*** Source extract Section Begins ***
Use the drop menu below to choose between Animal Vocalisation or Birdsong. Then scroll down the page to find a link that interests you.


Ways of Singing
Just as we humans take different approaches to music for different contexts, so it is with the birds. Young birds crying - sorry, begging - to be fed (OK, not strictly speaking music, but performing with sound to get a reaction); juveniles babbling away learning to use their syrinxes and maybe even practising singing, heavily influenced by adults of their species; the softer half-songs of a large flock amassed like the rich murmur of a church congregation; the excited, inventive, intimately-seductive singing of a male passerine courting a female close-by; the playful variations on the call-note theme of a charm of goldfinches, using music to keep it together; the strict, formal exactness in the duet of a pair of African shrikes - we two are one. But best-known, and what is usually meant by 'bird song', is the full song of a breeding male of any species - often quite formal, usually seasonal and delivered in full voice. For most species of bird, the ability to deliver a good rendition of the species' full song gains respect among its peers for an individual. The kind of respect that is attractive to females and puts other males off making a challenge for territory. With species whose breeding behaviour is less territorial, it's often difficult to distinguish a full song, as such.
*** Source extract Section Ends ***
**What this task involves**: According to the text about birdsong, which kind of song is best known and is usually meant by the term 'bird song'?
*** Data to examine Section Begins ***
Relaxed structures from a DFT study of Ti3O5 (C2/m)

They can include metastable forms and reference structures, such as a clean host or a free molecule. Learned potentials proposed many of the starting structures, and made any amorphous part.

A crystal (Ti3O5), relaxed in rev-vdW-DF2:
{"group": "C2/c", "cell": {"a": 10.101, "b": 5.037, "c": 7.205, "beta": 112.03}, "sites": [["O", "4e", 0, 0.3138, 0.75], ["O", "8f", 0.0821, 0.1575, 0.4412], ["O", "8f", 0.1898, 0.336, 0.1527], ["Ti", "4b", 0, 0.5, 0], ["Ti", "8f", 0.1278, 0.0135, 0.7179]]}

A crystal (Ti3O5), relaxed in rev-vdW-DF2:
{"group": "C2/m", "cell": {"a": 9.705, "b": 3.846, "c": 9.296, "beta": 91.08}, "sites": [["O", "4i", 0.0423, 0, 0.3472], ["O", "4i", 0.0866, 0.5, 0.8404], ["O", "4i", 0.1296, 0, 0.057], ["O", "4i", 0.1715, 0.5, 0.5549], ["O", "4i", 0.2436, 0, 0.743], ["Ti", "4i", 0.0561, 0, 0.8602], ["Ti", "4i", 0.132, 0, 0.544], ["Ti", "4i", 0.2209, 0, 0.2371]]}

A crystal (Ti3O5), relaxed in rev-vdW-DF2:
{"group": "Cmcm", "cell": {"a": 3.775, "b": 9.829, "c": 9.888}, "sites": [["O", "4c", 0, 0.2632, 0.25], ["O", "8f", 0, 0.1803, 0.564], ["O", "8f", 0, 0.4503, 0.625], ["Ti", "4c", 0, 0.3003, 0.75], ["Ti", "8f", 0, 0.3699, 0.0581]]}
*** Data to examine Section Ends ***
*** Data to examine Section Begins ***
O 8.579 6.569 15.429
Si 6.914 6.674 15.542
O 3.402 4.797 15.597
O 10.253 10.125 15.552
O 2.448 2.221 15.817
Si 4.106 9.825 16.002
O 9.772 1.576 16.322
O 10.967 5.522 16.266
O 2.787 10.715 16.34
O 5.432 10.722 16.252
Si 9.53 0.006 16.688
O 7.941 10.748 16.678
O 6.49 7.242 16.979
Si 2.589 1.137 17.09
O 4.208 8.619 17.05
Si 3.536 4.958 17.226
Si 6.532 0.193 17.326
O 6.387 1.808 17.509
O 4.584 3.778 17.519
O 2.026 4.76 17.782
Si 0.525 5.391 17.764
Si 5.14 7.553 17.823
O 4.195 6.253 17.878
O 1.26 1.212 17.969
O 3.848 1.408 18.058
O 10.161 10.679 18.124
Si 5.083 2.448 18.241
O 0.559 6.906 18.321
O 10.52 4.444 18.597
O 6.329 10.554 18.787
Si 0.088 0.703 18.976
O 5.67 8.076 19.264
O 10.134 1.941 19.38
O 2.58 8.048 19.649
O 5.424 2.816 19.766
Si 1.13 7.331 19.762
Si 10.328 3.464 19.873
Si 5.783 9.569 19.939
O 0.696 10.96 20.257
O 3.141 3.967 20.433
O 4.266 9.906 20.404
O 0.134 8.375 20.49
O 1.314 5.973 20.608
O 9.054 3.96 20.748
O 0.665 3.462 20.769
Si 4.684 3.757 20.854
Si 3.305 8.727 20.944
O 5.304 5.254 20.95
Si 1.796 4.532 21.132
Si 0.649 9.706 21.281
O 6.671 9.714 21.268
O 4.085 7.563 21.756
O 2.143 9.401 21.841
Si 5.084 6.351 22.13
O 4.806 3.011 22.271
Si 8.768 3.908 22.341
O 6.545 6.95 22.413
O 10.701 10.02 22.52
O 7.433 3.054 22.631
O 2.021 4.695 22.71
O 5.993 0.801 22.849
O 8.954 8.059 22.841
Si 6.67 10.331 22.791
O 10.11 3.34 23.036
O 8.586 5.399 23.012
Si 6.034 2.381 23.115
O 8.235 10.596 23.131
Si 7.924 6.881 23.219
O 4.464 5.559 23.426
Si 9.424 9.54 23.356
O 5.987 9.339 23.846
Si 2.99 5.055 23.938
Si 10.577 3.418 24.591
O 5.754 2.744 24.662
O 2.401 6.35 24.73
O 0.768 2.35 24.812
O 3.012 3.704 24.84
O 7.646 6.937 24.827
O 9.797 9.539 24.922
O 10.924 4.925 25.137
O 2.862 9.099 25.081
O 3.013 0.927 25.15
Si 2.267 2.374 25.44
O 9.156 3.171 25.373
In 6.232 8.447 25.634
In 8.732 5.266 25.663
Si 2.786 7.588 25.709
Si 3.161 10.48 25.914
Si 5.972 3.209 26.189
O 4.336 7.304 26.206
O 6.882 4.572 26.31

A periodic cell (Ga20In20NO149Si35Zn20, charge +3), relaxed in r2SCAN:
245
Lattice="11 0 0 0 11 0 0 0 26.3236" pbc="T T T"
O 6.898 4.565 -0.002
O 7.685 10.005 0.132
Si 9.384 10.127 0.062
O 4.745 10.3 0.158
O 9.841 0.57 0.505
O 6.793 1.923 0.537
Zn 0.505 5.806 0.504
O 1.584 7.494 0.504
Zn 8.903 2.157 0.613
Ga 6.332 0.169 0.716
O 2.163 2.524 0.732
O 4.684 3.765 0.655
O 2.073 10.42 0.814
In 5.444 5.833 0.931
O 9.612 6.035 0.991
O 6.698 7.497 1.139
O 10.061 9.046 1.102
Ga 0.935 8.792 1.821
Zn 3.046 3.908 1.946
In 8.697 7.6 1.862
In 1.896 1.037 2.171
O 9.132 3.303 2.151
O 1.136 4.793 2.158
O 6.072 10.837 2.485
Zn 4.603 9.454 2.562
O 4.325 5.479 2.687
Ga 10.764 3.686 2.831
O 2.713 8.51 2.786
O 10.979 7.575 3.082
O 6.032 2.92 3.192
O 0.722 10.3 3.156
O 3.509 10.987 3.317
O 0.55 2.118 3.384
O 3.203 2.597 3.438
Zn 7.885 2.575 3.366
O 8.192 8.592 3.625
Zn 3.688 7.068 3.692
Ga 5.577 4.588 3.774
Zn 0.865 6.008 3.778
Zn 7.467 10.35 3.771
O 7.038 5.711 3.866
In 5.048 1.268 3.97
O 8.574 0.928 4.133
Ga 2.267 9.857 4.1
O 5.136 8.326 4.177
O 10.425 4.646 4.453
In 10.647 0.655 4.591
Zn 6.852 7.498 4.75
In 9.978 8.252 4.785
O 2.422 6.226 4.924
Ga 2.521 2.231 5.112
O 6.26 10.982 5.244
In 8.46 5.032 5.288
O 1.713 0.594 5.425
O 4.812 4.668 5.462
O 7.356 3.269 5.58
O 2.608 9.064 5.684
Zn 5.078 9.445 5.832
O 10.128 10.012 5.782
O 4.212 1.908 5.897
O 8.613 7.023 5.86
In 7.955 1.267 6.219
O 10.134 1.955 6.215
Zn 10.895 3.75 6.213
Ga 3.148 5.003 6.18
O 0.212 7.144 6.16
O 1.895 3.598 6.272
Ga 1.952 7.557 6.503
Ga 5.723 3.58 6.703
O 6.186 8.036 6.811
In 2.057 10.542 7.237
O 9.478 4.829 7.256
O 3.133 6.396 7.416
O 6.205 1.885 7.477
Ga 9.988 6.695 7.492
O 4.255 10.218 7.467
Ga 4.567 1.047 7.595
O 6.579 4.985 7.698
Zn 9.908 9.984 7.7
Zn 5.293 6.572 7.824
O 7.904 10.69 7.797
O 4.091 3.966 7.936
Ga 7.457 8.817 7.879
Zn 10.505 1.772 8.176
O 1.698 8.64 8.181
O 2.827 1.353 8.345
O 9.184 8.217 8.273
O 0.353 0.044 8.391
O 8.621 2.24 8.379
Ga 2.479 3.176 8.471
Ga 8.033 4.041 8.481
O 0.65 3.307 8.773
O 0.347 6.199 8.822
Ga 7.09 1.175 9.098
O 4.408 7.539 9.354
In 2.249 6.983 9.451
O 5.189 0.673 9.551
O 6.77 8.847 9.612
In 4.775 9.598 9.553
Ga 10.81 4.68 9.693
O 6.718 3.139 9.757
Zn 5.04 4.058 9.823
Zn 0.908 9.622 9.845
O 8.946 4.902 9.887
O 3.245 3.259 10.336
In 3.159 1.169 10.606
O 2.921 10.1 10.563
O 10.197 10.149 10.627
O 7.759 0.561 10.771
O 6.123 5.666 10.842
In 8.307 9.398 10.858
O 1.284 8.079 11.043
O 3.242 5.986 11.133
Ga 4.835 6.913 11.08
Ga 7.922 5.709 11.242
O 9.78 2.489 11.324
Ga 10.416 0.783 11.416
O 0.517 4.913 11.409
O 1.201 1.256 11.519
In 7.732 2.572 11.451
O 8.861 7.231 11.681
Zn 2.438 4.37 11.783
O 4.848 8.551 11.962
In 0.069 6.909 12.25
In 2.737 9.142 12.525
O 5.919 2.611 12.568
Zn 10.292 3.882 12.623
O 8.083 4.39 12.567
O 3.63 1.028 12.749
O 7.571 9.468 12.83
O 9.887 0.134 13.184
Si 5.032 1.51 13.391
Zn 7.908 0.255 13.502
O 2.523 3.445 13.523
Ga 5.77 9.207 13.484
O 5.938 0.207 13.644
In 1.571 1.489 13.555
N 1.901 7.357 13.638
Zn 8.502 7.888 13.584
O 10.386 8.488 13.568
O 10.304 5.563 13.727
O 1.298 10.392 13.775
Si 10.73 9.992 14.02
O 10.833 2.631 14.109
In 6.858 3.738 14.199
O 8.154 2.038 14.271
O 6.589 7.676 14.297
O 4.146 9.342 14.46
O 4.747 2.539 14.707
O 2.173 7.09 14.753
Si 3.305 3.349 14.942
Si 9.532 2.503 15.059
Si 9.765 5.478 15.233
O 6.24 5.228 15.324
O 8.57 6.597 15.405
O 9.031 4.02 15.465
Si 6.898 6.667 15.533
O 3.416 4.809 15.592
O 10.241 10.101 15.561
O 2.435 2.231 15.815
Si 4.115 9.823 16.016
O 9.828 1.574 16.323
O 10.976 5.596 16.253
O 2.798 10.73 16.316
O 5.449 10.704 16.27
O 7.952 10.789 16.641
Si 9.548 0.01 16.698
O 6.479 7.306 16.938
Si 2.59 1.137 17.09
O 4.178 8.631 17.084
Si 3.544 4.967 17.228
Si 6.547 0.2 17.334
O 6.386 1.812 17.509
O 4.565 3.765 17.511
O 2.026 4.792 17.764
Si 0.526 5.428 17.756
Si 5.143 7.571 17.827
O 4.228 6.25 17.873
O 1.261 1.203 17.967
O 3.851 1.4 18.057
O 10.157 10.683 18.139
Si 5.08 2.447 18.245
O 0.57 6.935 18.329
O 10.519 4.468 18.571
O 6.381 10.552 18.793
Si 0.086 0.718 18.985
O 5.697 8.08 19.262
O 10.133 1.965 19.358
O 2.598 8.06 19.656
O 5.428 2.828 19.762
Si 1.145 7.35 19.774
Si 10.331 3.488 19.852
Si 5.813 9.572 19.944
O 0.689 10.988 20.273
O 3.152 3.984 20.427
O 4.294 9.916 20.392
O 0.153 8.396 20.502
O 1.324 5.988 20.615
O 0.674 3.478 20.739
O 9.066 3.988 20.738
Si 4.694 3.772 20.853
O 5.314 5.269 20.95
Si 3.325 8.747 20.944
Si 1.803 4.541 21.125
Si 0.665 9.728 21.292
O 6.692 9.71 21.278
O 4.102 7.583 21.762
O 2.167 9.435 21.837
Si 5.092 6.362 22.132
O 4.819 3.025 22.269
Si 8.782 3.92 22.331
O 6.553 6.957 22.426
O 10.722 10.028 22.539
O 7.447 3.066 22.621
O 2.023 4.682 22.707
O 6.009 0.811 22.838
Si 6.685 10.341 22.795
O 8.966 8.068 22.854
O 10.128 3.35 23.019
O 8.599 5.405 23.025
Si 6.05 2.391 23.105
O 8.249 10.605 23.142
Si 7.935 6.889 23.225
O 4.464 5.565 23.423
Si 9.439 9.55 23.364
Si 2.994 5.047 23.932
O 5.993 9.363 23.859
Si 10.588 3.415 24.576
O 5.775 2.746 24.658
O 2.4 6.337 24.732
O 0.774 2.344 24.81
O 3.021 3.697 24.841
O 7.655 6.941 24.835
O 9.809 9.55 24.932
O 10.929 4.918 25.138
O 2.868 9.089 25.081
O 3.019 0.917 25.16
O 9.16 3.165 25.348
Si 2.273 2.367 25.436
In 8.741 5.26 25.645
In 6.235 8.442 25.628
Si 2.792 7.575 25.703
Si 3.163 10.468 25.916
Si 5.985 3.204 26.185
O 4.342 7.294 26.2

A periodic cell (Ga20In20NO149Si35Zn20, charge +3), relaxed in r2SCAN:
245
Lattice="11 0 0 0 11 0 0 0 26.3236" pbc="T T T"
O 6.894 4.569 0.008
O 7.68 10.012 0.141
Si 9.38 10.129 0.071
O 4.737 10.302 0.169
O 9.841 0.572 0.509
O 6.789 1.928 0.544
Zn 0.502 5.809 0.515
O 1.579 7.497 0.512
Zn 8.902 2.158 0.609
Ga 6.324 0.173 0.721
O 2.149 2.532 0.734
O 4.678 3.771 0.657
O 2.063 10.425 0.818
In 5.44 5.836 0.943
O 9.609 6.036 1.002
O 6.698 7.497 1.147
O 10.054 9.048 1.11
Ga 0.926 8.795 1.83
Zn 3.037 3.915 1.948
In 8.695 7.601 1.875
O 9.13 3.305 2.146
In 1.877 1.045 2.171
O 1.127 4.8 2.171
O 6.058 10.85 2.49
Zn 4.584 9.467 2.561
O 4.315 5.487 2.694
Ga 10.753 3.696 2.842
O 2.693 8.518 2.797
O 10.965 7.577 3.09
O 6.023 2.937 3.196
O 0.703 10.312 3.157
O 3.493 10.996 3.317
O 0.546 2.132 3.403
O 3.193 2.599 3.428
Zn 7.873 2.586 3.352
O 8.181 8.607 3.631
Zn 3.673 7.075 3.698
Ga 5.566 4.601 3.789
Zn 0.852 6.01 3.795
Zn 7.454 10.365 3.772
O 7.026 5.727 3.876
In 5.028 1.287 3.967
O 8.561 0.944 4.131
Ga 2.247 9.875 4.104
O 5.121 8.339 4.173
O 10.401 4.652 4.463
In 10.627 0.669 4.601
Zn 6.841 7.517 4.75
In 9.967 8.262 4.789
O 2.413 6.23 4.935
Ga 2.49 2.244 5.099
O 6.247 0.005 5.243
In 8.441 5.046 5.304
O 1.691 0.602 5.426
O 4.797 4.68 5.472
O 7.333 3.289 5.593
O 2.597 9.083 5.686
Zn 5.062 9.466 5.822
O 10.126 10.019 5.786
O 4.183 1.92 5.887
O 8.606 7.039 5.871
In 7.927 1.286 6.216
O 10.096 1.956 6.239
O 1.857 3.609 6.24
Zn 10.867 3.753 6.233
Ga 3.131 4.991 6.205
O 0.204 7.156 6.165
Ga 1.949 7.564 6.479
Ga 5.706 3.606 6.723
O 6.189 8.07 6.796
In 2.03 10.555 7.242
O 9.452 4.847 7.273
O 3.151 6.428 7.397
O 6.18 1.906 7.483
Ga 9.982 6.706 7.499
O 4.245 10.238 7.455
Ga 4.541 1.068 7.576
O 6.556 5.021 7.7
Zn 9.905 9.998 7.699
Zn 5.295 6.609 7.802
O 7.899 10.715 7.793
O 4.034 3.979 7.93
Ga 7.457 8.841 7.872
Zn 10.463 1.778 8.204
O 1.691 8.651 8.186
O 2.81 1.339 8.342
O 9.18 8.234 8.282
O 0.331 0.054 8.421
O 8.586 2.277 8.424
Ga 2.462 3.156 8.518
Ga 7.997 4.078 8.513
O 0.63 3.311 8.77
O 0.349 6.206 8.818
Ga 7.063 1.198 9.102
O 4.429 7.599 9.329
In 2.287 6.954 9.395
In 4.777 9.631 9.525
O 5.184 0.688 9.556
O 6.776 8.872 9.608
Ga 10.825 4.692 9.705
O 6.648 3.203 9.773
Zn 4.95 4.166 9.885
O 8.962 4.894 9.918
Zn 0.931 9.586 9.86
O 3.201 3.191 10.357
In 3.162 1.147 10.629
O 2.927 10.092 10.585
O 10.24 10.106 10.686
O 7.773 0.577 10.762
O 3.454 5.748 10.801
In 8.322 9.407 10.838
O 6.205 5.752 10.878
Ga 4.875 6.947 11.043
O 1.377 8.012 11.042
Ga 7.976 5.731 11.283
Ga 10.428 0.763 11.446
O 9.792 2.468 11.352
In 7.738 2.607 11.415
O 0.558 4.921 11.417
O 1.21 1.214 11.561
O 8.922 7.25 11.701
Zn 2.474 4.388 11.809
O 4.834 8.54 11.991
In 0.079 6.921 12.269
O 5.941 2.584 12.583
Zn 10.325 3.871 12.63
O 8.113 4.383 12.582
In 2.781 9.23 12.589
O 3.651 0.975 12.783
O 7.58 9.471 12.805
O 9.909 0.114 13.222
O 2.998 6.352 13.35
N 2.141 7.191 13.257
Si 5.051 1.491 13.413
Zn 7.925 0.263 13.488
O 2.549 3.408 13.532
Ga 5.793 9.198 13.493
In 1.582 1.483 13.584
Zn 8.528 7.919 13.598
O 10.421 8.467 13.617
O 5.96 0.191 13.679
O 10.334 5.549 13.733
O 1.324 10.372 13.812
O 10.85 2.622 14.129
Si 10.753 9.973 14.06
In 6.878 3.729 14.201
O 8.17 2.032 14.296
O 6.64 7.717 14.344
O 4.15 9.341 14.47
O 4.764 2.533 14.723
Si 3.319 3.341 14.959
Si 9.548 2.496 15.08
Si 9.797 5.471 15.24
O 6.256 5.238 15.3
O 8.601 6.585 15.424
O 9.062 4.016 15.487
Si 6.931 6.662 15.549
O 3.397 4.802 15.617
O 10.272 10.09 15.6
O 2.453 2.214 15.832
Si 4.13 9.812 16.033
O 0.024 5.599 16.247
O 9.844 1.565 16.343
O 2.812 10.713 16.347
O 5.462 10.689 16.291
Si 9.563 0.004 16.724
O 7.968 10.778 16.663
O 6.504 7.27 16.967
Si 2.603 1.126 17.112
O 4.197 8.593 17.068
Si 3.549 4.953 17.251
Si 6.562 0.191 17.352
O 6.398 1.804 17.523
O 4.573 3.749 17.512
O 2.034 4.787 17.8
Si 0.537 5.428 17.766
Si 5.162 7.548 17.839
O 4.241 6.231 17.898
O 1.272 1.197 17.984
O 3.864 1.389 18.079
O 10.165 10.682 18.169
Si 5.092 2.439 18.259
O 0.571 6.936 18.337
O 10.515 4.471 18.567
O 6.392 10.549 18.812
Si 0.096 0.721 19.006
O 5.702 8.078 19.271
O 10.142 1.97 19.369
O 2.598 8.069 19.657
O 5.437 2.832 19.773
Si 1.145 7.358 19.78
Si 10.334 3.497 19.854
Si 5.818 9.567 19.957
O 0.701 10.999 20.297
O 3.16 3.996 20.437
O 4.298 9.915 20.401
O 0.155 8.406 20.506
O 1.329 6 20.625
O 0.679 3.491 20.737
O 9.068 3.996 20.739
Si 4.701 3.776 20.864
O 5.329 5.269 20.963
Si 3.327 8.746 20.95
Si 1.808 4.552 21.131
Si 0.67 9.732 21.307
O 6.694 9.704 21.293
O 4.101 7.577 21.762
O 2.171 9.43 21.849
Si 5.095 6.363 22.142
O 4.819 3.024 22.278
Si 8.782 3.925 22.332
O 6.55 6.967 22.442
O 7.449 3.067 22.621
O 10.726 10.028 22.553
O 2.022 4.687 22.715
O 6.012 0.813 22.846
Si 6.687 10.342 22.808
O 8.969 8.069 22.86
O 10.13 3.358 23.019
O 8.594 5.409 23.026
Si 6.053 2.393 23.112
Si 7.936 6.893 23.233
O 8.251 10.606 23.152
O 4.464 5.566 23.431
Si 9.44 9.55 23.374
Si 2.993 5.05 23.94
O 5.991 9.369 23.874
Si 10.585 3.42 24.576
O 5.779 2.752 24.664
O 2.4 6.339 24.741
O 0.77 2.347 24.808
*** Data to examine Section Ends ***
*** Data to examine Section Begins ***
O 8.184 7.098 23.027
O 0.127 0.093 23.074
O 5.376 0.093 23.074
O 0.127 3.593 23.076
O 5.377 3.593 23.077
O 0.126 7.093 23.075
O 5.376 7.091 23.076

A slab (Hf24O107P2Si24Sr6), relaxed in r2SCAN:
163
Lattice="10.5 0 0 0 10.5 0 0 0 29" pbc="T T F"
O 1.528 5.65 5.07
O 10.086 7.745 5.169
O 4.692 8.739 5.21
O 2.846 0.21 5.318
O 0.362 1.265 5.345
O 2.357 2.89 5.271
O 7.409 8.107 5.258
*** Data to examine Section Ends ***
**Solution for this problem**: The full song of a breeding male of any species.